= WHAT THIS TASK INVOLVES =
Return each line of the records holding the string "elastic".

= GIVEN INFORMATION =
Calculated properties

According to HSE06 on r2SCAN geometries, a Zn atom (bonded to 4 O; 3.82 Å from the defect) at an O vacancy holding one H (charge -1; as H on metal; the missing O was bonded to 1 Ga and 3 Zn; nearest metals Zn at 1.4 Å, Zn at 1.4 Å, Zn at 1.6 Å, Zn at 3.4 Å and Zn at 3.4 Å) in amorphous indium gallium zinc oxide with an atomic ratio of In:Ga:Zn = 1:3:6 (remark: such values missed their lab check; a learned potential made the glass; metals trap two of the electrons, and in HSE06 such forms are almost never as stable as charge +1) has a ⁶⁷Zn quadrupolar coupling constant C_Q of -16.5 MHz.
According to r2SCAN, a Zn atom (bonded to 5 O at 1.95 to 2.18 Å) in amorphous InGaZnO4 (defect-free, quenched sample 4) (remark: such values missed their lab check; a learned potential made the glass) has a ⁶⁷Zn quadrupolar coupling constant C_Q of -16.2 MHz and a η_Q of 0.64.
According to HSE06 on r2SCAN geometries, a Zn atom (bonded to 5 O; 3.35 Å from the defect) at an O vacancy (charge +2; the missing O was bonded to 2 In and 2 Zn; nearest metals In at 2.0 Å, Zn at 2.3 Å, Zn at 2.3 Å, In at 3.0 Å and Zn at 3.4 Å) in amorphous In-Ga-Zn oxide (In:Ga:Zn = 3:1:1) (remark: such values missed their lab check; a learned potential made the glass; includes a lasting rearrangement of the glass) has a ⁶⁷Zn quadrupolar coupling constant C_Q of -15.1 MHz.
According to r2SCAN with semicore states, a Zn atom (bonded to 4 O at 1.98 to 2.02 Å) in amorphous In-Ga-Zn oxide (In:Ga:Zn = 4:2:3) (defect-free, quenched sample 4) (remark: such values missed their lab check; a learned potential made the glass) has a ⁶⁷Zn quadrupolar coupling constant C_Q of 16.6 MHz.
At the r2SCAN level, a Zn atom (bonded to 3 O; to 4 O without the defect; 2.46 Å from the defect) at an O vacancy (charge +2; the missing O was bonded to 1 In and 3 Zn; nearest metals In at 2.0 Å, Zn at 2.4 Å, Zn at 2.4 Å, Zn at 2.5 Å and Zn at 3.1 Å) in amorphous indium gallium zinc oxide with an atomic ratio of In:Ga:Zn = 1:1:4 (remark: such values missed their lab check; a learned potential made the glass) shows a ⁶⁷Zn quadrupolar coupling constant C_Q of 52.0 MHz and a η_Q of 0.45.
According to r2SCAN with semicore states, a Zn atom (bonded to 4 O at 1.93 to 2.06 Å) in amorphous In-Zn-O with In:Zn = 1:1 (defect-free, quenched sample 2) (remark: such values missed their lab check; a learned potential made the glass) has a ⁶⁷Zn quadrupolar coupling constant C_Q of 17.0 MHz.
At the LAK on r2SCAN geometries level, a Zn atom (bonded to 5 O; 2.00 Å from the defect) at an O vacancy holding one H (charge -1; as H on metal; the missing O was bonded to 2 In and 2 Zn; nearest metals In at 1.7 Å, Zn at 1.9 Å, Zn at 2.0 Å, Zn at 2.6 Å and Zn at 3.3 Å) in amorphous indium gallium zinc oxide with an atomic ratio of In:Ga:Zn = 1:1:2 (remark: such values missed their lab check; a learned potential made the glass; it may ionize in a larger cell; metals trap two of the electrons, and in HSE06 such forms are almost never as stable as charge +1; includes a lasting rearrangement of the glass) shows a ⁶⁷Zn quadrupolar coupling constant C_Q of -15.2 MHz.
At the r2SCAN level, a Zn atom (bonded to 4 O; 2.69 Å from the defect) at an O vacancy (charge 0; the missing O was bonded to 2 In and 2 Zn; nearest metals In at 1.3 Å, In at 1.8 Å, Zn at 2.3 Å, Zn at 2.7 Å and Ga at 3.5 Å) in amorphous In-Ga-Zn oxide (In:Ga:Zn = 2:1:1) (remark: such values missed their lab check; a learned potential made the glass; includes a lasting rearrangement of the glass) shows a ⁶⁷Zn quadrupolar coupling constant C_Q of 33.4 MHz and a η_Q of 0.24.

rhombohedral AlGaP2 (R3m, rhombohedral), (0001) in-plane biaxial strain of -3.6% by DFT-PBEsol => strain energy per atom 33.91 meV atom⁻¹, average of the two in-plane principal stresses (tension taken as positive) -7.690 GPa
Crystal & Symmetry & Theory & B0 [GPa] \\
\hline
Hf5Al2C3 & No. 166 & PET-OMat-S (machine-learned potential) & 148 \\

Formula	Space group	Case	Method	Remark	Result	experiment
alpha-NaOH	Cmcm, no. 63	-1% uniaxial strain along [100]	PET-OMAD-S (machine-learned potential)	doubtful: it relaxed to a cell whose proportions differ from the given one's by over 8%	average volume per atom 10.2 Å3/atom	unstrained NaOH (P21/m): volume 10.98 Å³/atom (diffraction)
Hf3WO8	Amm2	-	PET-OMat-S (machine-learned potential)	-	min. optical phonon freq. at Γ (imag. as negative) 90.39 cm-1	-
PbSnP2	R3m, no. 160	+3% biaxial strain in the (0001) plane	LDA	-	strain-induced change in total energy 14.21 meV atom⁻¹; average in-plane normal stress (+ tensile, − compressive) 2.410 GPa	-
PbSiAs2	R3m, no. 160	-	LDA	doubtful: the cell is unstable against strain in DFT	elastic stiffness c11 74.86 GPa; elastic stiffness c12 20.64 GPa; elastic stiffness c13 5.32 GPa; elastic stiffness c33 31.37 GPa; elastic stiffness c44 -5.50 GPa	-
Pb3CdTe4	Imma, no. 74	-2.4% biaxial strain in the (100) plane, other dimensions held	GFN1-xTB (tight binding)	-	strain-induced change in total energy 26.27 meV atom⁻¹; average in-plane normal stress (+ tensile, − compressive) -6.383 GPa	-
Zr2CSn MAX phase	-	-0.75% biaxial strain in the (0001) plane	PET-OMat-S (machine-learned potential)	-	strain-induced change in total energy 1.642 meV atom⁻¹; average in-plane normal stress (+ tensile, − compressive) -1.952 GPa	-
Sr2AlTaO6	P4/mmm, no. 123	+0.5% biaxial strain in the (001) plane	PBE	-	strain-induced change in total energy 0.639 meV atom⁻¹; average in-plane normal stress (+ tensile, − compressive) 1.812 GPa	-
Si	C2/m	+0.8% biaxial strain in the (001) plane	r2SCAN	-	average volume per atom 21.2 Å3/atom	unstrained Si (Fd-3m): volume 20.02 Å³/atom (298 K, diffraction)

Computed values

adsorbed F atom on the bare (111) surface of nickel, at an adsorbate coverage of 1.20 per square nanometre by rev-vdW-DF2 => shortest bond from adsorbate F to surface Ni 2.04 Å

Simulation summary

With r²SCAN, we obtain for Ba2Cu3O5 [Immm] (remark: metallic, and in good metals electrons carry most of the heat) a bulk over shear modulus of 2.23, a longitudinal sound speed of 5.22 km/s, a transverse sound speed of 2.77 km/s, a mean sound speed of 3.09 km/s, a Debye temperature of 384 K and a minimum lattice thermal conductivity of 1.0 W/(m K).
Calculations on ScZr3 [Imm2] with r²SCAN yield a permittivity at 633 nm (ε1) of -0.06 and a permittivity at 633 nm (ε2) of 29.
Calculations on Sr2BiF8 [Immm] with r²SCAN yield a unscreened plasma energy of free electrons of 1.07 eV, a least unscreened plasma energy over polarisations of 0.07 eV, a lowest plasmon of 0.98 eV, an interband onset of 2.87 eV, a width of clear window above plasmon of 1.89 eV and a sunlight absorbed by an opaque piece of 89 %.
Calculations on Sc3FeAg [P21/m] with r²SCAN yield a volume of 20 Å³/atom.
With r2SCAN+rVV10, we obtain for Fr2SiAs2 [Ibam] an energy above hull of 0.0 meV/atom, a density of 5.68 g/cm³ and a formation energy with spin-orbit coupling of -0.575 eV/atom.
Calculations on Zn(H2SO4)2(HSO4)2 [P21/c] with r2SCAN+rVV10 shifted to the HSE06 gap yield an onset of direct absorption at 1 per μm of 8.50 eV, a theoretical onset above band gap of 0.74 eV, an onset of direct absorption at 10 per μm of 9.07 eV, a direct absorption at 589 nm of 0.00 per μm and an efficiency of an ideal solar cell 0.5 μm thick by direct absorption of 0.0 %.
Calculations on Sn2BiAs [R-3m] with HSE yield a theoretical band gap of 0.0 eV.
Calculations on Sc3TiC2S2 [P3m1] with r²SCAN yield a nearest neighbours (Ti–C) of 2.22 Å, a nearest neighbours (Sc–C) of 2.29 Å, a nearest neighbours (Ti–S) of 2.54 Å and a nearest neighbours (Sc–S) of 2.62 Å.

Calculated properties

DFT (LDA) gives the (001) surface plane of TiMoAl4 [Imma] (12.1 Å thick film) a net spin moment of 0.00 μB per atom.
DFT (PBEsol) gives neutral Ti_{Zn} in HfTiZn2 [P4/mmm] (32-atom simulation cell) (remark: doubtful: the moment doesn't fit the electron count, so bands are partly filled on this k-mesh) a total magnetization of the cell of 1.389 μB and a maximum local spin moment of 0.778 μB.
optB88-vdW gives MoPt9In2 [P4/mmm] a N(E) within ~0.4 eV of EF of 0.635 states/eV per atom.
HISS gives a thin (100)-oriented layer of CaCo2Si2 (approx. thickness 10 Å, Zn instead of the outermost Co) a calculated Eg of 0.00 eV.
DFT results

| Compound | Space group | System | Theory | Remark | Result | experimental value |
|---|---|---|---|---|---|---|
| RbTl2Bi | Fm-3m | +0.8% biaxial strain parallel to (001) | PBE | - | density 8.149 g/cm3; mean distance to the closest neighbouring atom 3.597 Å; d_min(Bi–first shell) 3.597 Å; maximum first-shell bond length around bismuth 3.597 Å; relative change in the (001) interplanar spacing -1.059 % | - |
| Ga2AlSb3 | P3m1 | - | PBEsol | - | density 5.103 g/cm3; mean distance to the closest neighbouring atom 2.651 Å; a 4.337 Å; length of lattice vector c 10.62 Å; mean distance between the antimony site and the 4 closest atoms 2.656 Å | - |
| ordered CdGa0.5In1.5O4 | R-3m | - | r²SCAN | - | density 6.811 g/cm3; mean distance to the closest neighbouring atom 2.102 Å; a 6.470 Å; length of lattice vector c 15.47 Å; mean distance between the cadmium site and the 4 closest atoms 2.200 Å | - |
| MnFe3 | Pm-3m | +1% biaxial strain parallel to (001) | PBEsol | doubtful | density 9.193 g/cm3; mean distance to the closest neighbouring atom 2.414 Å; d_min(Mn–first shell) 2.414 Å; maximum first-shell bond length around manganese 2.439 Å; relative change in the (001) interplanar spacing -1.160 % | - |
| ZrHfMoSi6 | P2 | - | PBEsol | - | density 6.564 g/cm3; mean distance to the closest neighbouring atom 2.577 Å; a 4.810 Å; unit cell dimension b 6.664 Å; length of lattice vector c 4.850 Å; lattice angle β of the conventional cell 119.6 degrees | - |
| cubic perovskite strontium tin oxide | - | - | PBEsol | - | density 6.292 g/cm3; mean distance to the closest neighbouring atom 2.200 Å; a 4.064 Å; mean distance between the tin site and the 6 closest atoms 2.032 Å | SrSnO3 (orthorhombic, Pnma): density = 6.56 g/cm³ (powder, X-ray density) |
| elemental antimony | Im-3m | - | PBE | - | density 7.455 g/cm3; mean distance to the closest neighbouring atom 3.278 Å; a 3.785 Å; shortest interatomic distance involving Sb 3.278 Å | Sb (A7, R-3m): density = 6.62 g/cm³ |
| cubic BaTiO3 | Pm-3m | +1.5% uniaxial strain along [001] | PBEsol | - | density 6.088 g/cm3; mean distance to the closest neighbouring atom 2.155 Å; d_min(Ba–first shell) 2.805 Å; maximum first-shell bond length around barium 2.832 Å; mean lateral strain ε_lat -0.373 % | unstrained BaTiO3 (cubic, Pm-3m): density = 6.017 g/cm³ (above 393 K) |
| Te2MoO9 | Cmmm | - | PBE | - | density 4.581 g/cm3; mean distance to the closest neighbouring atom 1.915 Å; a 7.319 Å; unit cell dimension b 12.83 Å; length of lattice vector c 3.823 Å; mean distance between the tellurium site and the 6 closest atoms 1.928 Å | - |
| platinum disulphide | P-3m1 | - | PBE+D3(BJ) | - | density 8.315 g/cm3; mean distance to the closest neighbouring atom 2.392 Å; a 3.579 Å; length of lattice vector c 4.665 Å; mean distance between the sulfur site and the 3 closest atoms 2.392 Å | density = 7.85 g/cm³ (hexagonal, 298 K), a = 3.537 Å (CdI2 type) |
| iron monoxide | Fm-3m | +1% biaxial strain parallel to (001) | LDA | - | density 6.502 g/cm3; mean distance to the closest neighbouring atom 2.063 Å; d_min(O–first shell) 2.063 Å; maximum first-shell bond length around oxygen 2.109 Å; relative change in the (001) interplanar spacing -1.222 % | unstrained FeO (wüstite, Fm-3m): density = 5.7 g/cm³ |
| pyrophanite (TiMnO3) | R-3 | - | PBE | not the ground state | density 4.558 g/cm3; mean distance to the closest neighbouring atom 1.938 Å; a 5.165 Å; length of lattice vector c 14.27 Å; mean distance between the manganese site and the 6 closest atoms 2.182 Å | density = 4.54 g/cm³ (298 K), a = 5.138, c = 14.282 Å (ilmenite, powder, 300 K, hexagonal setting, joint x-ray and neutron Rietveld refinement) |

Simulation summary

## Sn₂O₃F₂ in C2/m, monoclinic
r2SCAN meta-GGA results
volume: 13.5 Å³/atom

## BiCuO₂ in P2₁/m, monoclinic
HSE06 hybrid DFT results
calculated band gap: 1.89 eV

DFT results

At the transition-state theory on rev-vdW-DF2//r2SCAN+rVV10 level, the reaction O-H* + MoO2Cl2 → O-MoO2Cl* + HCl at a full inhibitor layer of acetic acid (bound by AcOH + OH* → C2H3O2* + H2O; 3.4 per nm²) on amorphous WO3 with 4.1 OH per nm² (a model of tungsten's native oxide) (1.46 nm² cell, gas at 10 Pa) (remark: not checked against measurements; an unconfirmed saddle; one patch of a glass that a learned potential made; with estimated vibrations) shows a log10 of the net turnover frequency in s⁻¹ at 250 °C, neglecting competing reactions of -8.6, a log10 of the net turnover frequency in s⁻¹ at 400 °C, neglecting competing reactions of -6.9 and a log10 of the net turnover frequency in s⁻¹ at 550 °C, neglecting competing reactions of -5.7.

{"compound": "Ti3NiTe6", "space_group": "R-3", "method": "r2SCAN+rVV10", "density of states within about 0.2 eV of the Fermi level [states/eV per atom]": 0.547}
{"compound": "PtTlSe", "space_group": "C2/m", "method": "HSE06 hybrid DFT", "density of states within about 0.2 eV of the Fermi level [states/eV per atom]": 0.089}
{"compound": "Y3Ni2Ag3", "space_group": "P-62m", "system": "+2% biaxial strain in the (0001) plane", "method": "r2SCAN meta-GGA", "remark": "doubtful: the average over energy may be far from the value at the Fermi level itself, and can even change the other way", "density of states within about 0.2 eV of the Fermi level [states/eV per atom]": 0.718}
{"compound": "NbV4Ir", "space_group": "F-43m", "method": "HISS", "density of states within about 0.2 eV of the Fermi level [states/eV per atom]": 0.843}
{"compound": "Pt2Ni2AgRu3", "space_group": "I4mm", "method": "HISS", "density of states within about 0.2 eV of the Fermi level [states/eV per atom]": 0.816}
{"compound": "Ni5CuGe2", "space_group": "R-3m", "method": "GGA-PBEsol", "density of states within about 0.2 eV of the Fermi level [states/eV per atom]": 0.626}
{"compound": "Ca2Ir4InGe3", "space_group": "P-4m2", "system": "-3.6% uniaxial strain along [001]", "method": "HISS", "density of states within about 0.2 eV of the Fermi level [states/eV per atom]": 0.310, "energy relative to the unstrained cell [meV/atom]": 6.356, "uniaxial stress, positive in tension [GPa]": -3.571}
{"compound": "ScCo2Ga", "space_group": "Cmcm", "system": "on the lattice of ScPt2Ga", "method": "HSE12s", "density of states within about 0.2 eV of the Fermi level [states/eV per atom]": 0.423, "spin polarisation near the Fermi level [%]": -6.40, "largest spin moment on one atom [μB]": 1.951}
{"compound": "Pb2Ti2O5", "space_group": "Pmmm", "method": "r2SCAN meta-GGA", "density of states within about 0.2 eV of the Fermi level [states/eV per atom]": 0.298}
{"compound": "NbC", "space_group": "P-6m2", "system": "+0.8% uniaxial strain along [0001]", "method": "HSE06 hybrid DFT", "density of states within about 0.2 eV of the Fermi level [states/eV per atom]": 0.609}
{"compound": "ordered Co2TaSi1.5Ge0.5", "space_group": "Amm2", "method": "r2SCAN+rVV10", "density of states within about 0.2 eV of the Fermi level [states/eV per atom]": 0.436}
{"compound": "Al3MoRu2", "space_group": "P4/mmm", "method": "GGA-PBEsol", "density of states within about 0.2 eV of the Fermi level [states/eV per atom]": 0.623, "shear modulus (Hill average) [GPa]": 102.0, "Young's modulus (Hill average) [GPa]": 262.4, "elastic constant C11 [GPa]": 319.7, "elastic constant C12 [GPa]": 155.4, "elastic constant C13 [GPa]": 152.9}
{"compound": "RuCuP", "space_group": "F-43m", "system": "on the lattice of RuPtP", "method": "SCAN", "density of states within about 0.2 eV of the Fermi level [states/eV per atom]": 0.528, "mean Fermi velocity [10⁵ m/s]": 5.990}
{"compound": "ordered ScP0.5Sb0.5", "space_group": "P6_3/mmc", "system": "on the lattice of Sc2PBi", "method": "TM", "density of states within about 0.2 eV of the Fermi level [states/eV per atom]": 0.532}
{"compound": "YPd2Zn", "space_group": "P6_3/mmc", "method": "LAK", "density of states within about 0.2 eV of the Fermi level [states/eV per atom]": 0.438}
{"compound": "VWCN", "space_group": "P3m1", "method": "revTPSS", "density of states within about 0.2 eV of the Fermi level [states/eV per atom]": 0.553}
Computed values

formula  space group  theory  result  experimental value
CuFe2InTe4  I-42m  r²SCAN  density 5.70 g/cm³; energy above competing phases 82 meV/atom; cohesive energy 3.26 eV/atom  -
LaNiSi  I41md  r²SCAN  density 6.11 g/cm³; cohesive energy 5.15 eV/atom; states at Fermi level 0.81 per eV per atom  -
antifluorite potassium oxide  No. 225  r2SCAN+rVV10  density 2.48 g/cm³; energy above competing phases -214 meV/atom; cohesive energy 2.78 eV/atom  density = 2.32 g/cm³ (cubic, 293 K, listed as specific gravity), cohesive energy = 189.2 kcal/mol (antifluorite)
MnC3S  No. 12  r2SCAN+rVV10  density 2.76 g/cm³; energy above competing phases 65 meV/atom; cohesive energy 6.31 eV/atom; states at Fermi level 0.00 per eV per atom  -
Na2RuO3  No. 12  r²SCAN  density 4.86 g/cm³; energy above competing phases -14 meV/atom; cohesive energy 4.36 eV/atom  -
Rb2PtS2  No. 71  GGA-PBE  density 5.24 g/cm³; energy above competing phases -74 meV/atom; cohesive energy 3.56 eV/atom  -
V2Fe3Ni9P7  No. 174  r²SCAN  density 7.08 g/cm³; energy above competing phases 28 meV/atom; cohesive energy 4.77 eV/atom; states at Fermi level 0.30 per eV per atom  -
thallium molybdate  No. 164  GGA-PBE  density 6.33 g/cm³; energy above competing phases 8 meV/atom; cohesive energy 4.84 eV/atom  -
Ca2Y2S5  No. 12  GGA-PBE  density 3.01 g/cm³; energy above competing phases 55 meV/atom; cohesive energy 5.14 eV/atom  -
TlMnCl3  Pnma  r2SCAN+U  density 4.76 g/cm³; energy above competing phases -18 meV/atom  TlMnCl3 (phase not stated): density = 4.856 g/cm³ (298 K, from lattice constants)
Ca8Mg8Ti3Si5O32  No. 6  r2SCANh  density 3.13 g/cm³; energy above competing phases 34 meV/atom  -
La2BiO3Br3  No. 12  r²SCAN  density 6.39 g/cm³; energy above competing phases -9 meV/atom; cohesive energy 5.14 eV/atom  -
manganese(III) chloride  No. 15  r2SCAN+U  density 3.01 g/cm³; states at Fermi level 0.15 per eV per atom  -
Be3TiN3  No. 194  r2SCAN+rVV10  density 3.67 g/cm³; cohesive energy 5.82 eV/atom; states at Fermi level 0.162 per eV per atom  -
BaOs2O6  No. 225  r²SCAN  density 8.65 g/cm³; energy above competing phases 136 meV/atom; cohesive energy 5.49 eV/atom  -
cesium tetrafluoromanganate(II)  No. 139  r2SCAN+rVV10  density 4.90 g/cm³; energy above competing phases -13 meV/atom; cohesive energy 4.25 eV/atom  -
CaNp2O6  No. 15  r²SCAN  density 8.65 g/cm³; energy above competing phases 6 meV/atom; cohesive energy 6.49 eV/atom  -
Au2O2(NO3)  No. 12  r2SCAN+rVV10  density 6.53 g/cm³; cohesive energy 3.36 eV/atom  -
CaBePCl  No. 164  r2SCAN+rVV10  density 2.42 g/cm³; energy above competing phases 39 meV/atom; cohesive energy 4.30 eV/atom  -
calcium hafnate  No. 155  r²SCAN  density 6.63 g/cm³; energy above competing phases 87 meV/atom; cohesive energy 6.96 eV/atom  -
LiCoS2  No. 164  GGA-PBE  density 3.78 g/cm³; cohesive energy 3.96 eV/atom  -
Na4NiPdP4  No. 12  r²SCAN  density 3.13 g/cm³; cohesive energy 3.20 eV/atom  -
CmBO3  No. 167  r2SCAN+rVV10  density 7.86 g/cm³; energy above competing phases 54 meV/atom; cohesive energy 6.98 eV/atom  -
ordered PdBr0.5Cl1.5  No. 1  r2SCAN+rVV10  density 4.60 g/cm³; energy above competing phases 30 meV/atom; cohesive energy 2.99 eV/atom  -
Simulation summary

Compound & Theory & Thermodynamically stable charge state with the Fermi level at mid-gap [e] & Sole thermodynamically stable charge [e] \\
\hline
Te-for-Se substitution in a freestanding 2H-phase MoSe2 monolayer & dielectric-dependent range-separated hybrid r²SCAN & 0.00 & 0.00 \\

BaMg₄SiAs₂ [#123]; HSE06; computed VBM–CBM gap: 0.84 eV
Ca₂NiH₅ [#31]; r2SCAN; computed VBM–CBM gap: 0.24 eV
RaBaPbO₄ [#123]; TASK; computed VBM–CBM gap: 1.75 eV
Lu3Sb5O12 [I-43m]; r2SCANh; computed VBM–CBM gap: 4.25 eV
Ba₂LaTaAs₅ [#11]; r2SCAN; computed VBM–CBM gap: 0.00 eV
TaI₃Br₂ [#59]; HSE06; computed VBM–CBM gap: 2.76 eV
LiYTe₂ [#122]; HSEsol; computed VBM–CBM gap: 2.84 eV
InSnBr₃ [#63]; HSE06; computed VBM–CBM gap: 2.23 eV
Rb₂LuInBr₆ [#7]; HSE06; computed VBM–CBM gap: 4.30 eV
Li₂AgLuCl₆ [#163]; HSE06; computed VBM–CBM gap: 5.41 eV
RbF2 [I4/mmm]; PBE0; computed VBM–CBM gap: 5.32 eV
Ca₅Pt₂Bi [#140]; r2SCAN; computed VBM–CBM gap: 0.00 eV
LaMnSbO₆ [#149]; r2SCAN+U; computed VBM–CBM gap: 3.01 eV
TlLa₂Cl₇ [#146]; HSE06; computed VBM–CBM gap: 5.65 eV
Li₅Lu₂B₂ [#187]; PBE; computed VBM–CBM gap: 0.00 eV
LiMg₂AlS₄ [#31]; r2SCANh; computed VBM–CBM gap: 5.14 eV
SrBiSe2F [P4/nmm]; HSE06+D3; computed VBM–CBM gap: 0.91 eV
Mn(SeO₃)₂ [#14]; HSE06; computed VBM–CBM gap: 3.49 eV
NaLi₅(CO₃)₃ [#1]; HSE06; computed VBM–CBM gap: 6.84 eV
RhO(OH) [P212121]; r2SCAN+D4; computed VBM–CBM gap: 1.38 eV
CsTlY2Te4 [R-3m]; r2SCAN+rVV10; computed VBM–CBM gap: 1.20 eV
B1 ZnO; r2SCANh; computed VBM–CBM gap: 2.54 eV [expt.: ZnO (hexagonal): band gap 3.2 eV (300 K, direct)]
Mg2ZrSe4 [Cmmm]; r2SCAN; computed VBM–CBM gap: 1.18 eV
AgCuAl2Te4 [I-4]; r2SCAN+rVV10; computed VBM–CBM gap: 1.59 eV
RbBeP [Cmcm]; r2SCAN+rVV10; computed VBM–CBM gap: 1.11 eV
NaBaH₃ [#221]; HSE06; computed VBM–CBM gap: 3.12 eV
NaCuS [#63]; HSE06; computed VBM–CBM gap: 2.68 eV
TiO2 [Im-3m]; r2SCAN+U; computed VBM–CBM gap: 3.96 eV [expt.: TiO2 (anatase, I41/amd): band gap 3.2 eV]
Na₃AgBi₂O₆ [#5]; HSE06; computed VBM–CBM gap: 2.30 eV
Ag₂FeO₂ [#164]; r2SCAN; computed VBM–CBM gap: 0.00 eV
rock-salt CdS [Fm-3m]; r2SCAN; computed VBM–CBM gap: 0.73 eV [expt.: CdS (greenockite, P63mc): band gap 2.4 eV]
CsK₂AuO₂ [#58]; HSE06; computed VBM–CBM gap: 2.97 eV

Al<sub>2</sub>PAs in Pmn2<sub>1</sub> was studied in DFT-PBE (remark: doubtful), where its m<sub>e</sub>* equals 0.33 m₀. Within DFT-PBE, ZnMgO<sub>2</sub> in R-3m (+1.5% (0001) biaxial strain) is found to have a m<sub>e</sub>* of 0.26 m₀. Within DFT (r2SCAN), Ga<sub>3</sub>InP<sub>4</sub> in P3m1 is found to have a m<sub>e</sub>* of 0.19 m₀. Within DFT (r2SCAN), CaCO3 in Pnma (-0.8% biaxial strain in the (001) plane) is found to have a m<sub>e</sub>* of 1.29 m₀. Within DFT-PBE, GeSi5N8 in Pm (+2% uniaxial strain along [100]) is found to have a m<sub>e</sub>* of 0.46 m₀. Within mBJ, Al<sub>3</sub>Ga<sub>3</sub>In<sub>2</sub>N<sub>8</sub> in Pm (-3% (001) biaxial strain) is found to have a m<sub>e</sub>* of 0.30 m₀. Within DFT-PBEsol, a freestanding sheet of W<sub>2</sub>SSe<sub>3</sub> (uniaxial strain of -0.8% in the sheet plane, transverse to the shortest primitive vector) (remark: doubtful) is found to have a m<sub>e</sub>* of 0.50 m₀. Within PBE+D3(BJ)+SOC, rubidium tin bromide (RbSnBr<sub>3</sub>) in Pm-3m (-0.5% (111) biaxial strain) (remark: doubtful: the gap is so narrow that the bands may be inverted) is found to have a m<sub>e</sub>* of 0.06 m₀. Within DFT-PBEsol, Ga<sub>4</sub>P<sub>3</sub>As in Cm (remark: doubtful) is found to have a m<sub>e</sub>* of 0.15 m₀. A freestanding sheet of Sn<sub>2</sub>SSe was studied in DFT-PBEsol (remark: doubtful), where its m<sub>e</sub>* equals 0.16 m₀. 24R-SiC in R3m (+2% biaxial strain in the (0001) plane) was studied in GFN1-xTB (tight binding), where its m<sub>e</sub>* equals 0.61 m₀. As measured, unstrained SiC (phase not stated) has an electron mass of 0.6 m_e (mean value). AlGa<sub>4</sub>Sb<sub>5</sub> in I-4 was studied in DFT-PBEsol, where its m<sub>e</sub>* equals 0.02 m₀. Within WC, HfZrPb<sub>2</sub>O<sub>6</sub> in R3m (+1.6% axial strain in the [0001] direction) is found to have a m<sub>e</sub>* of 0.36 m₀. Mg<sub>3</sub>SSe<sub>2</sub> in I-4m2 was studied in revPBE+D3(BJ), where its m<sub>e</sub>* equals 0.22 m₀. Within DFT-PBEsol, O3-sodium cobalt oxide is found to have a m<sub>e</sub>* of 1.08 m₀. Within optB88-vdW, MoWCa<sub>2</sub>O<sub>8</sub> in C2 (-3.6% axial strain in the [010] direction) (remark: doubtful) is found to have a m<sub>e</sub>* of 5.90 m₀.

= WRITTEN REPLY =
PbSiAs2	R3m, no. 160	-	LDA	doubtful: the cell is unstable against strain in DFT	elastic stiffness c11 74.86 GPa; elastic stiffness c12 20.64 GPa; elastic stiffness c13 5.32 GPa; elastic stiffness c33 31.37 GPa; elastic stiffness c44 -5.50 GPa	-
{"compound": "Al3MoRu2", "space_group": "P4/mmm", "method": "GGA-PBEsol", "density of states within about 0.2 eV of the Fermi level [states/eV per atom]": 0.623, "shear modulus (Hill average) [GPa]": 102.0, "Young's modulus (Hill average) [GPa]": 262.4, "elastic constant C11 [GPa]": 319.7, "elastic constant C12 [GPa]": 155.4, "elastic constant C13 [GPa]": 152.9}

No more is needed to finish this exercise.